The scenarios are as follows:
When the DELETE operation is performed on a table, data is logically deleted but not physically deleted from the disk.
When the UPDATE operation is performed on a table, GaussDB(DWS) logically marks the data to be updated as delete and inserts new data.
For the DELETE and UPDATE operations in a table, the data marked as deleted is called discarded tuples. The proportion of discarded tuples in the entire table is the dirty page rate. Therefore, when the dirty page rate of a table is high, the proportion of data marked as deleted in the table is high.
Solution:¶
GaussDB(DWS) provides a system view for querying the dirty page rate. For details, see section "PGXC_STAT_TABLE_DIRTY" in Data Warehouse Service (DWS) Development Guide .
To solve the problem of disk space bloat caused by high dirty page rate, GaussDB(DWS) provides the VACUUM function to clear the data logically marked as deleted. For details, see "VACUUM" in Data Warehouse Service (DWS) SQL Syntax Reference .
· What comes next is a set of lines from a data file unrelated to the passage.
Relaxed structures: RbSb

Films of RbSb with (001) faces were cut to different thicknesses. Each has the bulk's composition, and bare surfaces. The in-plane lattice was held at the bulk's, and all atoms relaxed.

RbSb (P212121), relaxed in HSE06:
{"group": "P2_12_12_1", "cell": {"a": 7.249, "b": 7.476, "c": 12.94}, "sites": [["Rb", "4a", 0.0968, 0.1012, 0.419], ["Rb", "4a", 0.1685, 0.3482, 0.7896], ["Sb", "4a", 0.0924, 0.5568, 0.5342], ["Sb", "4a", 0.1697, 0.175, 0.1171]]}

The (001) surface of RbSb (P212121), 6.4 Å film, relaxed in HSE06:
8
Lattice="7.2488 0 0 0 7.4756 0 0 0 18.3781" pbc="T T F"
Rb 4.776 2.771 6.669
Sb 1.163 2.429 7.691
Rb 6.708 6.718 8.246
Sb 3.013 0.403 8.618
Sb 6.638 3.335 9.76
Rb 3.083 4.495 10.132
Sb 4.787 1.309 10.687
Rb 1.152 0.967 11.709

The (001) surface of RbSb (P212121), 6.4 Å film, relaxed in PBEsol:
8
Lattice="7.1986 0 0 0 7.2951 0 0 0 18.3781" pbc="T T F"
Rb 4.732 2.787 6.743
Sb 1.148 2.438 7.709
Rb 6.681 6.558 8.192
Sb 2.99 0.368 8.566
Sb 6.589 3.279 9.812
Rb 3.082 4.385 10.186
Sb 4.747 1.209 10.669
Rb 1.133 0.861 11.635

The (001) surface of RbSb (P212121), 6.4 Å film, relaxed in r2SCAN:
8
Lattice="7.2588 0 0 0 7.4112 0 0 0 18.3781" pbc="T T F"
Rb 4.767 2.838 6.689
Sb 1.157 2.466 7.702
Rb 6.742 6.65 8.181
Sb 3.016 0.393 8.57
Sb 6.646 3.312 9.808
Rb 3.112 4.467 10.197
Sb 4.786 1.24 10.676
Rb 1.138 0.867 11.689

The (001) surface of RbSb (P212121), 12.7 Å film, relaxed in HSE06:
16
Lattice="7.2488 0 0 0 7.4756 0 0 0 24.7479" pbc="T T F"
Rb 4.734 2.772 6.591
Sb 1.185 2.399 7.623
Rb 6.719 6.715 8.204
Sb 3.014 0.393 8.595
Sb 6.597 3.302 9.623
Rb 2.926 4.489 10.197
Sb 4.835 1.279 10.637
Rb 1.248 1.077 11.809
Rb 6.001 4.814 12.939
Sb 2.414 5.017 14.111
Rb 4.323 0.752 14.551
Sb 0.652 7.04 15.125
Sb 4.235 4.131 16.153
Rb 0.529 2.977 16.544
Sb 6.064 6.137 17.125
Rb 2.515 6.51 18.156

The (001) surface of RbSb (P212121), 19.1 Å film, relaxed in HSE06:
24
Lattice="7.2488 0 0 0 7.4756 0 0 0 31.1178" pbc="T T F"
Rb 4.735 2.745 6.536
Sb 1.186 2.369 7.565
Rb 6.719 6.685 8.144
Sb 3.013 0.363 8.537
Sb 6.599 3.269 9.568
Rb 2.928 4.459 10.139
Sb 4.833 1.247 10.58
Rb 1.245 1.05 11.763
Rb 6.025 4.831 12.86
Sb 2.39 5.04 14.047
Rb 4.322 0.758 14.5
Sb 0.66 7.05 15.103
Sb 4.284 4.164 16.014
Rb 0.698 2.98 16.618
Sb 6.014 6.174 17.071
Rb 2.401 6.383 18.257
Rb 4.87 2.687 19.355
Sb 1.208 2.491 20.538
Rb 6.552 6.754 20.979
Sb 2.974 0.469 21.55
Sb 6.637 3.375 22.581
Rb 3.095 4.529 22.974
Sb 4.81 1.368 23.553
Rb 1.11 0.993 24.582

The (001) surface of RbSb (P212121), 19.1 Å film, relaxed in PBEsol:
24
Lattice="7.1986 0 0 0 7.2951 0 0 0 31.1178" pbc="T T F"
Rb 4.701 2.72 6.688
Sb 1.185 2.348 7.666
Rb 6.697 6.522 8.238
Sb 3 0.32 8.619
Sb 6.556 3.204 9.687
Rb 2.924 4.338 10.246
Sb 4.807 1.16 10.691
Rb 1.255 1.024 11.824
Rb 5.958 4.737 12.894
Sb 2.353 4.883 14.032
Rb 4.266 0.734 14.511
Sb 0.643 6.903 15.101
Sb 4.242 4.039 16.017
Rb 0.667 2.914 16.607
Sb 5.952 6.059 17.086
Rb 2.359 6.205 18.223
Rb 4.854 2.623 19.294
Sb 1.208 2.488 20.427
Rb 6.523 6.604 20.872
Sb 2.956 0.444 21.43
Sb 6.6 3.327 22.499
Rb 3.098 4.421 22.879
Sb 4.785 1.3 23.451
Rb 1.101 0.927 24.43

The (001) surface of RbSb (P212121), 19.1 Å film, relaxed in r2SCAN:
24
Lattice="7.2588 0 0 0 7.4112 0 0 0 31.1178" pbc="T T F"
Rb 4.743 2.752 6.54
Sb 1.198 2.373 7.568
Rb 6.758 6.613 8.132
Sb 3.025 0.342 8.539
Sb 6.615 3.241 9.589
Rb 2.951 4.415 10.168
Sb 4.856 1.196 10.604
Rb 1.27 1.052 11.793
Rb 5.999 4.827 12.835
Sb 2.361 4.978 14.027
Rb 4.299 0.752 14.494
Sb 0.642 7 15.112
Sb 4.272 4.117 16.006
Rb 0.669 2.954 16.624
Sb 5.99 6.139 17.091
Rb 2.37 6.289 18.282
Rb 4.899 2.653 19.325
Sb 1.227 2.51 20.513
Rb 6.58 6.702 20.95
Sb 2.986 0.464 21.529
Sb 6.654 3.363 22.579
Rb 3.129 4.504 22.986
Sb 4.827 1.332 23.55
Rb 1.113 0.953 24.578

VACUUM does not release the allocated space. To completely reclaim the cleared space, run VACUUM FULL.
Note
VACUUM FULL clears and releases the space of deleted data, improving database performance and efficiency. However, running VACUUM FULL consumes more time and resources, and may cause some tables to be locked. Therefore, run VACUUM FULL only when the database load is light.
To reduce the impact of disk bloat on database performance, you are advised to do VACUUM FULL on non-system catalogs whose dirty page rate exceeds 80%. You can determine whether to do VACUUM FULL based on service scenarios.